March 30, 2026 Newsletter

Dearest Prattlers,


This week’s newsletter features Junior Writing major Sydney Brewer’s insights on music streaming platforms and how they alter our relationships to music. Sydney Brewer (she/her) is a third-year writing major. She writes prose-poetry and fiction about diasporic experiences, language, and memory.



Without further ado, here is Sydney’s newsletter,


The Cost of Streaming


@donaldoivanbarber/TikTok / Adobe Stock / @miss.mia777/TikTok
@donaldoivanbarber/TikTok / Adobe Stock / @miss.mia777/TikTok

Following last year when Spotify began running Ads for ICE recruitment as a part of the agency’s hundred million dollar “wartime recruitment” plan, I made the decision to move away from music streaming services. In place I began to purchase music, use an mp3 software, and started digging out all my thrifted CDs from high school. What began as a way to distance myself from economic investments in institutions such as ICE, or Helsing, the military AI start-up that the CEO of Spotify, Daniel Ek, has within the last six months become the chairman of, quickly grew into a larger reflection on streaming culture. Throughout this process, I’ve realized how deep the effect of streaming has been on my personal relationship with music. I’m interested in the way that we interact with art, the way we compensate artists, and the way we curate our own taste in a digital landscape where thoughtless and algorithmic consumption comes easily. 

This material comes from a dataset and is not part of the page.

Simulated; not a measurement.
{"film": "amorphous In–Ga–Zn oxide (In:Ga:Zn = 4:1:1)", "defect": "one added H", "series": "Added H atoms in amorphous In–Ga–Zn oxide (In:Ga:Zn = 4:1:1), from site to site", "method": "Plane-wave PAW DFT in our DFT code, at the one k-point (¼, ¼, ¼) and at the film's own fixed lattice. r²SCAN found the structures, with the middle of a smooth cutoff at 330 eV in the searches and then at 540 eV. HSE06, DD-PBE0 and HISS are single points at those structures, at 510 eV. DD-PBE0 has 1/ε∞ = 0.257 of exact exchange, by the film's calculated ε∞, and HISS is a double range-separated hybrid. An even number of electrons was relaxed without spin, and then tested for a lower magnetic state in r²SCAN, but in the hybrids only at saddles with a narrow gap. \"HSE06, relaxed\" is no single point, but has each structure converged again in HSE06. At each charge DFT relaxed starting structures about the site, and for a full shell that stayed there a learned potential proposed more. The lowest form at the site was taken, which needn't be the lowest in the cell. Where hops were searched, it then settled, step by step, into any lower minimum that it reaches, with its electrons kept, over less than 0.2 eV or before any hop, and values are for the settled form unless they say otherwise. H was searched throughout one sphere, of radius 3.5 Å about an O, so its forms lie at different places. At +1 it's a hydroxyl. At −1 it was searched as H⁻ on metal, and separately as a hydroxyl beside two electrons that metals trap, and a level takes the lower of those in each method unless it says otherwise. That second search mostly began by drawing two metals together as the O between them made way. It had no learned potential, hops or settling, so how fast its form arises is unknown, and charge 0 wasn't started from it. A formation energy has the Fermi level at the conduction edge, counts O from ½O₂ and H from ½H₂ at rest, and has Kumagai and Oba's correction for a charge's images. A level (q/q′) is the Fermi level at which those charges tie. Levels are counted from the same method's conduction edge in the perfect cell, with its atoms at rest, so a negative one is in the gap and a positive one in the band. That edge is at Γ, from a 2×2×2 mesh. Electrons that spread over more than a quarter of the atoms are the band's, and give no value. Atoms' shares and charges, lengths and harmonic wavenumbers are r²SCAN's. A free energy adds the ideal gas and three modes for each atom that comes or goes, and no other change in the film's vibrations or edges. To see whether the glass itself had relaxed, each full shell's form was undone, with any missing O put back in the best of up to 25 holes. A form one hop away wasn't, and may include such a gain. It's the end of one of the lowest few hops, and others may end lower. In, Ga and Zn count as bonded to O within 2.65, 2.35 and 2.5 Å, and to H within 2.45, 2.2 and 2.25. A bond to O is broken or made if it passes that by 0.15 Å on both sides. Coordinates are in Å from the O, the vacant site, the H or the middle of two H.", "film's_making": "The film is modelled by 7 cubic, periodic and stoichiometric cells of 174 atoms, with no surface and no hydrogen of their own. A learned potential cooled each from a melt, at 10 K/ps from 1,900 to 700 K, at no pressure. 1 more of this film's cells was dropped for beginning to crystallise. r²SCAN relaxed the cells to zero pressure, though a cube keeps a shear stress of about 1 GPa, and aged them: it put a vacancy (neutral, and +2) or a proton at each O, or a hydride beside each metal atom, relaxed, undid that and relaxed again, and kept any form that was over 0.04 eV lower with no O–O or metal–metal bond. A wider search can still find lower ones. A sputtered or ALD film isn't made so, and its structure may differ.", "known_errors": "At 34 sites r²SCAN's search was repeated with twice the effort and another seed. Of their 60 forms, 49 kept their energy within 0.05 eV. Seven came out lower, by up to 0.4 eV (about 30% of r²SCAN's gap), and four higher, by up to 0.75. Where a search of the whole cell converged a vacancy, H⁺ or H⁻ at the same site, that was over 0.05 eV lower in 45 of about 520 comparisons, and by up to 0.9. Forms in five compositions were relaxed again in cells eight times as large, in r²SCAN at the lower cutoff and with no new search. Some bare vacancies then gave their electrons to the band, and fell by 0.4 to 1.5 eV (30% of r²SCAN's gap or more), so the small cell can hold forms that a film wouldn't. They were all three neutral ones whose filled level lay within 0.3 eV of the conduction edge, three of 13 from there to 0.7, and seven of eight at +1 within 0.6, but none of 14 deeper forms. With electrons kept at the defect, 39 levels moved by 0.05 eV (root mean square; 4% of that gap), and 81 formation energies by 0.06, but 20 others, in which more than five atoms move over 0.5 Å, by 0.18 (15%). At the same structures, 16 r²SCAN levels differed in VASP by 0.04 eV, and 40 formation energies by 0.07 (root mean squares; 3 and 5% of the gap). From each method's conduction edge, 29 levels lay on average 0.57 eV higher in r²SCAN than in the RPA with G₀W₀'s edge, and 0.40 higher in HSE06 (19 and 14% of G₀W₀'s gap). DD-PBE0's and HISS's differed from the RPA's by 2 and 5% of it (root mean squares), though their gaps are 17% wider. Those tests were made before the hydroxyl was searched at −1. With about twice the starts its energy stayed within 0.05 eV at 17 of 24 sites, fell at six, by up to 0.3 eV (about 25% of r²SCAN's gap), and rose at one, by 0.4. But at 27 of the 101 sites whose sphere held one of the lowest forms of a search of the whole cell, that lay under the site's own, by a median of 0.4 eV and up to 1.2, and in 20 of 147 cells a site's lay under the whole cell's, by up to 0.5. Where both searches were made, each takes a lower one among the other's few fully converged forms, but others may be missed by as much. In cells eight times as large, 20 forms with two electrons trapped beside one H were relaxed again too. Five of the nine whose filled level lay over r²SCAN's conduction edge or within 0.3 eV of it gave them to the band, but none of 11 deeper ones. With their electrons kept, their levels moved by 0.05 eV (root mean square; 3% of r²SCAN's gap). With the hydroxyl, 13 r²SCAN levels differed in VASP by 0.02 eV (2% of the gap), and 11 lay on average 0.57 eV over the RPA's, HSE06's 0.36 over, DD-PBE0's 0.04 under and HISS's 0.06 over (19, 12, 1 and 2% of G₀W₀'s gap). The correction for images puts its whole charge at the H, which by a model of two point charges lowers its level by about 0.02 eV.", "lab_check": "We found no measured thermodynamic level or formation energy of this defect in an amorphous film, so those and their trends with composition are unchecked. r²SCAN and HSE06 make H a shallow donor in crystalline ZnO, In₂O₃ and β-Ga₂O₃, as H or muonium is observed to be, while DD-PBE0 and HISS put its (+1/−1) level 0.3 eV under β-Ga₂O₃'s conduction edge. In dense amorphous InGaZnO₄ each method makes the lowest H⁺ stabler than the lowest H⁻ up to the conduction edge, in all eight cells, and in HSE06 no neutral atom was stable at any of 58 sites, as measured carriers and muons imply. A hydroxyl beside two trapped electrons, which was searched after that check, is stabler than the cell's lowest H⁺ at the edge in one of them in DD-PBE0 and HISS, and in none in r²SCAN or HSE06. With no bar set, H⁻'s filled level there (at the 50 or so sites where it stood out from the valence band) was on average 27% shallower in HSE06 than a measured state that grows with H but may be OH's, and 3 to 6% deeper in HISS and DD-PBE0. Five of hydrogen's harmonic wavenumbers in crystalline ZnO and In₂O₃ were 5.3% from measured ones in r²SCAN (root mean square, with the stretches' anharmonicity taken out), which just misses our bar of 5%. HSE06's gap of amorphous InGaZnO₄ is 21% under measured ones, and DD-PBE0's and HISS's are 8 to 9% over.", "cell": {"atoms": "In48 Ga12 Zn12 O102", "side_Å": 13.17, "film's_density_g/cm³": 6.37}, "site": "cell 6, site 86, an O that was chosen at random, apart from its cell's others", "cell's_gap_eV": {"r²SCAN": 1.11, "HSE06": 2.15, "DD-PBE0": 2.91, "HISS": 3.1, "HSE06, relaxed": 2.23}, "calculated_static_permittivity_in_the_correction": 14.0, "charges": [{"charge": "+1", "starting_structures": "55, of which 8 went to another place or bonding", "hydrogen_is": "a hydroxyl", "hydrogen": [{"nearest_O_Å": 0.971, "next_O_Å": 2.3, "between_those_O_Å": 2.62, "nearest_O's_metals": "Ga at 1.93 Å (5 O), In at 2.25 Å (6 O)", "Bader_charge_e": 0.59}], "from_the_chosen_site_Å": 3.12, "film's_change": {"furthest_move": "O by 0.94 Å", "move_over_0.5_Å": "4 O and 1 Zn", "bonds_broken": "1 In–O, 1 Ga–O and 1 Zn–O", "bonds_made": "2 In–O, 1 Ga–O and 1 Zn–O"}, "atoms_within_3.5_Å_xyz": "H 0.00 0.00 0.00; O 0.64 -0.58 0.44; Ga 0.14 -0.25 2.28; O 1.17 1.97 0.23; O -1.18 0.99 1.75; Ga 2.41 0.88 -0.60; In 1.08 -2.24 -1.02; O -2.46 0.63 -0.96; O 2.28 -0.52 -1.84; O -0.54 -1.85 -2.32; O 0.02 1.74 -2.61; Zn -0.61 -0.11 -3.14; In -3.03 0.44 1.07; O -0.77 -1.88 2.71; In 0.11 3.25 -1.06; O -0.06 -3.46 0.34", "H's_wavenumbers_cm⁻¹": [3670, 1044, 616], "formation_energy_eV": {"r²SCAN": -1.09, "HSE06": -0.91, "DD-PBE0": -0.58, "HISS": -0.55, "HSE06, relaxed": -0.85}, "of_which_the_images'_correction_in_r²SCAN_eV": 0.08, "to_add_for_a_free_energy_eV": {"for its H, against 0.05 bar of H₂": {"100 °C": 0.45, "250 °C": 0.57, "400 °C": 0.69}}}, {"charge": "0", "starting_structures": "2, of which 2 gave electrons to the conduction band", "no_form": "r²SCAN found none here, and the hybrids weren't tried."}, {"charge": "−1", "searched_as": "H⁻ on metal", "starting_structures": "45, of which 8 went to another place or bonding and 17 gave electrons to the conduction band", "hydrogen_is": "H on metal", "hydrogen": [{"nearest_O_Å": 2.513, "its_metals": "Zn at 1.75 Å (3 O), In at 1.84 Å (5 O)", "Bader_charge_e": -0.43}], "from_the_chosen_site_Å": 3.08, "film's_change": {"furthest_move": "O by 1.64 Å", "move_over_0.5_Å": "5 O", "bonds_broken": "5 In–O and 1 Zn–O", "bonds_made": "2 In–O"}, "atoms_within_3.5_Å_xyz": "H 0.00 0.00 0.00; Zn -0.36 0.94 -1.44; In 1.40 -1.02 0.63; O -1.45 -0.53 -1.98; O 1.61 0.48 2.26; O 2.72 0.74 -0.32; O -2.39 1.71 0.22; O 0.17 -2.30 1.86; O 0.13 2.83 -1.11; O 2.09 -1.93 -1.17; Zn -1.12 -2.40 -1.74; O 1.02 0.97 -3.04; Ga 2.51 1.97 1.09", "H's_wavenumbers_cm⁻¹": [1588, 808, 598], "highest_filled_Kohn–Sham_level_with_over_8%_on_H,_where_near_or_over_the_valence_edge_eV": {"r²SCAN": -0.96, "HSE06": -1.84, "DD-PBE0": -2.58, "HISS": -2.62, "HSE06, relaxed": -1.94}, "formation_energy_eV": {"r²SCAN": 1.41, "HSE06": 1.3, "DD-PBE0": 0.96, "HISS": 0.86, "HSE06, relaxed": 1.23}, "of_which_the_images'_correction_in_r²SCAN_eV": 0.08, "to_add_for_a_free_energy_eV": {"for its H, against 0.05 bar of H₂": {"100 °C": 0.3, "250 °C": 0.42, "400 °C": 0.54}}}, {"charge": "−1", "searched_as": "a hydroxyl beside two trapped electrons", "starting_structures": "92, of which 69 gave electrons to the conduction band, 10 went to another place or bonding and 2 trapped their charge elsewhere in the film", "hydrogen_is": "a hydroxyl", "hydrogen": [{"nearest_O_Å": 0.968, "next_O_Å": 2.1, "between_those_O_Å": 2.78, "nearest_O's_metals": "Zn at 1.98 Å (4 O), In at 2.17 Å (6 O)", "Bader_charge_e": 0.57}], "trapped_electrons": {"of_the_highest_filled_level": "Ga with 3 O has 19% (and gains 0.65 e), Zn with 3 O has 18% (and gains 0.38 e)", "closest_of_those_metals": "Ga–Zn at 2.44 Å, against 4.27 in the perfect film"}, "from_the_chosen_site_Å": 3.22, "film's_change": {"furthest_move": "Ga by 1.83 Å", "move_over_0.5_Å": "1 Ga and 4 O", "bonds_broken": "1 In–O, 3 Ga–O and 1 Zn–O", "bonds_made": "1 Ga–O and 1 Zn–O"}, "atoms_within_3.5_Å_xyz": "H 0.00 0.00 0.00; O 0.41 -0.47 -0.74; O -1.56 1.41 -0.14; Zn 0.13 0.84 -2.20; In 2.27 -1.38 -0.08; O 2.41 0.12 1.58; In -2.09 1.24 1.92; Ga -2.70 0.61 -1.39; O -0.20 1.74 2.57; O 1.09 -2.69 1.14; Ga 1.21 0.60 2.88; O 0.95 2.57 -1.73; O -2.65 -0.76 1.82; Zn -2.70 -1.98 0.20; O -1.68 0.65 -2.93", "H's_wavenumbers_cm⁻¹": [3700, 845, 548], "trapped_electrons'_Kohn–Sham_level_eV": {"r²SCAN": 0.1, "HSE06": -0.29, "DD-PBE0": -0.96, "HISS": -0.65, "HSE06, relaxed": -0.51}, "formation_energy_eV": {"r²SCAN": 1.36, "HSE06": 1.25, "DD-PBE0": 0.93, "HISS": 0.96, "HSE06, relaxed": 1.2}, "of_which_the_images'_correction_in_r²SCAN_eV": 0.04, "to_add_for_a_free_energy_eV": {"for its H, against 0.05 bar of H₂": {"100 °C": 0.43, "250 °C": 0.55, "400 °C": 0.67}}, "relaxed_at_+1,_in_r²SCAN_at_the_lower_cutoff": {"over_the_form_given_at_+1_eV": 0.14, "film's_furthest_atom_from_its_first_place_Å": 1.1}}], "level_(+1/−1)_from_the_conduction_edge_eV": {"r²SCAN": 1.22, "HSE06": 1.08, "DD-PBE0": 0.76, "HISS": 0.71, "HSE06, relaxed": 1.03}, "that_level_with_each_form_at_−1_eV": {"searched as H⁻ on metal": {"r²SCAN": 1.25, "HSE06": 1.1, "DD-PBE0": 0.77, "HISS": 0.71, "HSE06, relaxed": 1.04}, "searched as a hydroxyl beside two trapped electrons": {"r²SCAN": 1.22, "HSE06": 1.08, "DD-PBE0": 0.76, "HISS": 0.76, "HSE06, relaxed": 1.03}}, "stable_charge_at_the_conduction_edge,_before_any_hop": {"r²SCAN": "+1", "HSE06": "+1", "DD-PBE0": "+1", "HISS": "+1", "HSE06, relaxed": "+1"}, "those_methods_agree_on_it": true, "notes": ["In the first form at −1, the film doesn't go back once the defect is undone, but in r²SCAN stays 0.41 eV over where it began.", "In the second form at −1, in r²SCAN and HSE06, the highest filled level lies over the conduction edge or within 0.3 eV of it, so in a larger cell the band may take its electrons.", "In the second form at −1, a start whose charge was trapped further off, and so doesn't count as this defect's, lay 0.2 eV lower in the search.", "In the second form at −1, the film doesn't go back once the defect is undone, but in r²SCAN stays 0.24 eV over where it began."], "note_on_the_runs": "A run of rough relaxations has up to four, with the time of all and the steps of the longest.", "run_times": ["rough r²SCAN relaxations of a search, in our DFT code, 32 runs (174 to 175 atoms): 61 to 568 s each on 8 vCPUs (AMD EPYC).", "relaxations with a learned potential, and not DFT, 2 runs (175 atoms): 4 s each on one shared H100.", "r²SCAN relaxation and single point, in our DFT code, 6 runs (174 to 175 atoms): 209 to 296 s each on 8 vCPUs (AMD EPYC).", "single points in HSE06, DD-PBE0, HISS, with the search for lower states, in our DFT code, 3 runs (174 to 175 atoms): 40 to 49 s each on one H200.", "HSE06 relaxation and single point, in our DFT code, 3 runs (174 to 175 atoms): 23 to 33 s each on one H200.", "r²SCAN force constants by finite differences, in our DFT code, 3 runs (175 atoms): 233 to 971 s each on 8 vCPUs (AMD EPYC, Intel Xeon).", "the molecule H₂ in each method, in our DFT code (2 atoms): 136 s on one H200.", "rough r²SCAN relaxations of a search, in our DFT code, 25 runs (174 to 175 atoms): 284 to 3,415 s each on 4 vCPUs (AMD EPYC, Intel Xeon).", "single points in HSE06, DD-PBE0, HISS, with the search for lower states, in our DFT code (175 atoms): 56 s on one H100.", "HSE06 relaxation and single point, in our DFT code (175 atoms): 30 s on one H100.", "single points in r²SCAN, HSE06, DD-PBE0, HISS, with the search for lower states, in our DFT code (174 atoms): 136 s on one H200.", "single points in HSE06, with the search for lower states, in our DFT code (174 atoms): 39 s on one H200."]}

The difficulty for musicians to make ends meet through their work is nothing new, there’s a long history of concert sales supplementing incomes, and bad contracts with record companies, but streaming services in the twenty-first century have definitely played a role in the worsening of this. Last year Spotify paid artists around $0.0003-$0.0005 per-stream, only compensating artists once they reach 1,500 streams. These constraints can make it incredibly difficult for smaller artists in particular to gain compensation for their work. If an artist’s song were to reach 10,000 streams they would be paid from $3-$5 dollars. In this hypothetical, let’s say that those 10,000 streams are from 100 people. If even half of those people were to directly pay the artists $3 for the track that would result in 30 times the profit. Apple Music pays artists slightly more at $0.01 per stream, but that still results in a much lower profit than if the artists were being paid directly. Music streaming services haven’t only impacted the way that musicians earn a living, they’ve also impacted the way that we as a society consume music and think about fair compensation. Users either pay these platforms directly or are subjected to advertisements for corporations with violent agendas. There’s a distance created between musicians and listeners. It’s a system wherein we’re outsourcing the compensation of the artists whose work we’re engaging with. 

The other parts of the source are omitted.